Sometimes he’s testing. And sometimes he needs a little help. For example: He can make a planet, but he can’t fix how we've messed up this one, by Himself.
Did you know that 40% of gobal warming-causing energy is produced by devices which are plugged in but not even turned on? Anything that sits on your shelf with an incriminating little light on; chargers with nothing attached; do you really need all those digital clocks? Unplug ‘em all and help save the world. The easiest way is to plug everything into power strips, switch ‘em off before you leave the house.

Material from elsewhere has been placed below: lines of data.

At the ML-r2SCANh level, Cs$_{2}$Hg$_{2}$O$_{8}$S$_{9}$Ta$_{2}$ (Fd$\bar{3}$m, No. 227) shows an electronic contribution to the dielectric constant of 3.8.

At the ML-r2SCAN+rVV10 level, a ZnF$_{2}$(100)/Ti$_{9}$Se$_{2}$(010) junction (remark: this method failed a lab check) shows an ideal work of separation of 2.4 J/m2.

According to ML-r2SCAN+rVV10, SrF$_{2}$(110) covered by Au(001) (remark: this method failed a lab check) has an ideal work of separation of 0.5 J/m2.

According to ML-r2SCAN+rVV10, Al$_{2}$CdS$_{5}$Sr (Pmm2, No. 25) (remark: without LO-TO splitting) has a highest Γ-point phonon frequency of 546 1/cm.

According to ML-r²SCAN, calcium carbonate (CaCO$_{3}$) (P2$_{1}$2$_{1}$2$_{1}$, No. 19) has a rigidity modulus of 32 GPa.

At the ML-r2SCAN, quasi-harmonic to first order level, C$_{3}$N$_{2}$Ti$_{5}$ (R$\bar{3}$m, No. 166) shows an α$_{V}$/3 at 300 K (r2SCAN) of 7 ×10⁻⁶ K⁻¹.

According to ML-r2SCAN+D4, Ge$_{2}$S$_{5}$Sb$_{2}$ (P$\bar{3}$m1, No. 164) has a formation energy of -0.2 eV atom⁻¹.

At the ML-r²SCAN level, the (10$\bar{2}$) face of Al$_{2}$B$_{2}$CoFeMn (P2/m, No. 10) shows a surface energy γ of 2.2 J/m2.

According to ML-r²SCAN, TaTlIn2Se4S (I212121) has a r2SCAN high-frequency relative permittivity of 7.8.

At the ML model of the study of adsorption in HSE06 (starting from r2SCAN+D4's structures) level, the (001) face of GaHfSi (Cmcm, No. 63) shows an adsorption energy E$_{ads}$ of CO calculated with the HSE06 hybrid functional of -1.6 eV.

According to ML-r2SCAN+rVV10, a neutral Pt vacancy in NiPt2Te2 (C2/c) (Pt-rich) has an E$_{form}$ of 0.7 eV.

At the ML-r2SCAN+U+rVV10 level, CrGa$_{2}$Te$_{4}$ (P$\bar{3}$m1, No. 164) shows a predicted electronic band gap of 0.0 eV.

At the ML-HSE06 with spin–orbit coupling level, the GaAs/AlAs$_{0.375}$P$_{0.625}$ heterojunction (substrate: AlP$_{0.8125}$Sb$_{0.1875}$(001)) (remark: this method failed a lab check) shows a conduction-band edge of AlAs$_{0.375}$P$_{0.625}$ above that of GaAs of -0.3 eV.

According to ML-r²SCAN, PtIn2 on AlN(000-1) has an interface energy of 2.2 J/m2.

According to ML-HSE06, the Sn$_{Zn}$ defect in zinc metastannate (ZnSnO$_{3}$) (R3c, No. 161) (remark: further charges may be stable) has a trap level E$_{t}$ − E$_{v}$ (+1/0) of 3.2 eV.

According to ML-r²SCAN, a neutral O vacancy in K3TaO4 (P-43n) (O-rich) has an E$_{form}$ of 5.8 eV.

At the ML-HSE06 with spin–orbit coupling level, the GaAs$_{0.4375}$P$_{0.5625}$/GaP heterojunction (substrate: In$_{0.5}$Ga$_{0.5}$P(001)) (remark: this method failed a lab check) shows a conduction-band edge of GaP above that of GaAs$_{0.4375}$P$_{0.5625}$ of -0.2 eV.

According to ML-r2SCAN+rVV10, HfC(001) covered by V(110) (remark: this method failed a lab check) has an ideal work of separation of 3.6 J/m2.

According to ML-r2SCAN+U+rVV10, Ni$_{2}$O$_{7}$TlY (Imma, No. 74) has a hole effective mass m$_{p}$* of 1.8 m0.

At the ML-r2SCAN+rVV10 with HSE06 band edges level, Fm-3m ZrC(100) on R-3m KYS2(10-14), fit 3 (remark: this method failed a lab check) shows a φ$_{Bn}$ of 1.3 eV.

According to ML-r²SCAN, Ca2IrSe3Sb4 (P1) has a plasma frequency ω$_{p}$ of 2.4 eV.

At the ML-G0W0 with spin-orbit coupling level, AsCd$_{2}$P$_{3}$Sn$_{2}$ (C2, No. 5) shows a predicted electronic band gap of 0.8 eV.

At the ML-r2SCAN+rVV10 level, a NbRu(111)/AgYTe$_{2}$(101) junction (remark: this method failed a lab check) shows an ideal work of separation of 2.4 J/m2.

According to ML-r²SCAN, Bi2InO5 (Pnma) has a formation energy of -1.3 eV atom⁻¹.

According to ML-r²SCAN, (SiO$_{2}$)$_{0.758}$(Al$_{2}$O$_{3}$)$_{0.211}$(B$_{2}$O$_{3}$)$_{0.031}$ glass (remark: a learned potential made the glass) has a DC dielectric constant of 4.8.

According to ML-r2SCAN+rVV10, C6H8AgIN2 (P-1) has an electron effective mass m* of 4 m0.

According to ML-r²SCAN, CaPt$_{2}$ZnZr (I$\bar{4}$m2, No. 119) has a plasma frequency ω$_{p}$ of 3.6 eV.

According to ML-r²SCAN, BiZr$_{7}$ (Fm$\bar{3}$m, No. 225) has a plasma frequency ω$_{p}$ of 4.0 eV.

According to ML-r²SCAN, the (021) surface of V2O5 (Cmcm) has an ionisation energy of 8.8 eV.

At the ML-r2SCAN+rVV10 level, bilayer InS (remark: this method failed a lab check) shows a W$_{sep}$ of 0.24 J/m2.

According to ML-r2SCAN+rVV10 with HSE06 band edges, S vacancy in MgCd3S4 (P-43m) (in the growth that favours it most) (remark: further charges may be stable) has a formation energy with the Fermi level at midgap of 1.5 eV.

At the ML-r2SCAN+rVV10 level, Mn3FeBi4 (P-3m1) shows a plasma frequency ω$_{p}$ of 4.3 eV.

It’s hard to listen to these political and politically motivated arguments about “what to do” about Iraq, while the killing machine grinds on. Oh, what to do. We started an illegal war on the basis of a bunch of lies and now we just can’t get out! Oh, dear. Guess we'll just have to stay there while American companies, cronies of the neo-cons, reap mega-profits, the neo-cons say. Guess we'll just have to keep killing Iraqis and letting American servicemen and women die while the U.S. angles for control of all the remaining oil in the Middle East. Oil which, when burned, will further endanger the future of the Earth. Oh, my. Global death. What a shame. (Sound of money being counted in the background...)
John McCain says gee, I just don’t have a “Plan B." Says right now there *is* no Plan B.
One can only wonder here, what is God’s plan?—assuming one believes in a higher power, Great Spirit, Jesus, Allah, Yahweh, which I definitely do, ever since I heard Imus got fired.
Studying the Middle Ages in college I became very taken with the writings of Augustine, particularly his explanation of free will. If God has a plan, how can there be free will? Augustine describes God as the creator of all possible outcomes, what was, is, could be, will be. Men and women live in linear time, while God is all time, and all times. So at each moment along our path, we encounter a profusion of possibilities from which to choose how to act. We are, in effect, God’s partners in the creation of reality—which isn't really real at all, but more like God's reality TV. There is always a Plan B. And C, D, and E….
So: is the Iraq war really the reality God would have us choose?
Is this burning, ailing planet the place in which he would have us live?
“Hope has two beautiful daughters,” wrote Augustine. “Their names are anger and courage; anger at the way things are, and courage to see that they do not remain the way they are."
(And speaking of Hope: I heard yesterday that the censored student play, "Voices of Iraq"—which I wrote about in Rosebud #80, below—is on its way to Off-Broadway, as "Voices in Conflict," reportedly. Hallelujah to that.)